> What you need to do
According to the introduction on Yang's Conjecture, who has considered the generalized form of that conjecture?

1 Introduction and Main Results

Yang’s Conjecture on the periodicity of transcendental entire functions, proposed in [8] and [15, Conj. 1.1], has recently prompted intensive research activity in the field of periodic entire functions, see, e.g., [10,11,12, 15], which include results both on Yang’s Conjecture and its difference version. For related problems on the periodicity of transcendental meromorphic functions, we refer the reader to [1, 4,5,6, 9, 13, 14, 16, 17].

Yang’s Conjecture. Let f(z) be a transcendental entire function and k be a positive integer. If \(f(z)f^{(k)}(z)\) is a periodic function, then f(z) is also a periodic function.

The generalized Yang’s Conjecture has been considered by Liu, Wei and Yu [10].

Generalized Yang’s Conjecture. Let f(z) be a transcendental entire function and nk be positive integers. If \(f(z)^{n}f^{(k)}(z)\) is a periodic function, then f(z) is also a periodic function.

> Data records
{"formula": "triclinic GaIBr", "sg": "P1", "xc": "ML-r²SCAN+rVV10", "hole effective mass m_p* [m_0]": 1.29}
{"formula": "hexagonal Ca2CCuAs2", "sg": "P-6m2", "xc": "ML-DFT (r2SCAN)", "formation energy from the elements [eV per atom]": -0.71}
{"formula": "InAs/In0.125Al0.625Ga0.25Sb interface on InAs(001)", "xc": "ML-HSE06+SOC", "remark": "this method failed a lab check", "valence band offset E_v(InAs) − E_v(In0.125Al0.625Ga0.25Sb) [eV]": -0.43}
{"formula": "tetragonal C16H8O10V2", "sg": "I4122", "case": "vacancy on the C sublattice (v(C))", "xc": "ML-r²SCAN with HSE06 band edges", "remark": "further charges may be stable", "ε(0/1-) − E_v [eV]": 2.16}
{"formula": "triclinic NbTiAgO5", "sg": "P-1", "case": "(001)-oriented surface", "xc": "ML-DFT (r2SCAN)", "ionization potential [eV]": 6.40}
{"formula": "ScVO4", "sg": "Cmcm", "case": "Pd on Sc's site", "xc": "ML-DD-RSH-CAM", "remark": "further charges may be stable", "ε(0/1-) − E_v [eV]": 3.58}
{"formula": "a-K14Sb40Se40Te6", "xc": "ML-r²SCAN with HSE06's shift", "remark": "a learned potential made the glass; this method failed a lab check", "estimated E_g (Tauc) [eV]": 1.20}
{"formula": "orthorhombic In2FeTeO8", "sg": "Cmmm", "xc": "ML-r²SCAN+U", "remark": "without LO-TO splitting", "highest-frequency Γ mode without LO–TO splitting [cm-1]": 764}
{"formula": "rhombohedral VNaCl6", "sg": "R-3", "xc": "ML-DFT (r2SCAN)", "high-frequency dielectric constant ε_∞ (r2SCAN)": 6.19}
{"formula": "triclinic Cd(C2H6OV)2(VCN)2", "sg": "P-1", "xc": "ML-hybrid DFT (HSE06)", "electronic contribution to the dielectric constant": 4.32}
{"formula": "RbTbS2", "sg": "R-3m", "case": "(10-14) surface, from the bulk band edges", "xc": "ML-hybrid DFT (HSE06)", "remark": "4f levels left out", "ionization potential [eV]": 5.21}
{"formula": "BeAl2O4(101) (Pnma)/MgO2H2(0001) (P-3m1) junction", "xc": "ML-r²SCAN+rVV10", "remark": "this method failed a lab check", "interfacial work of separation [J m-2]": 1.18}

> Your solution
Liu, Wei and Yu.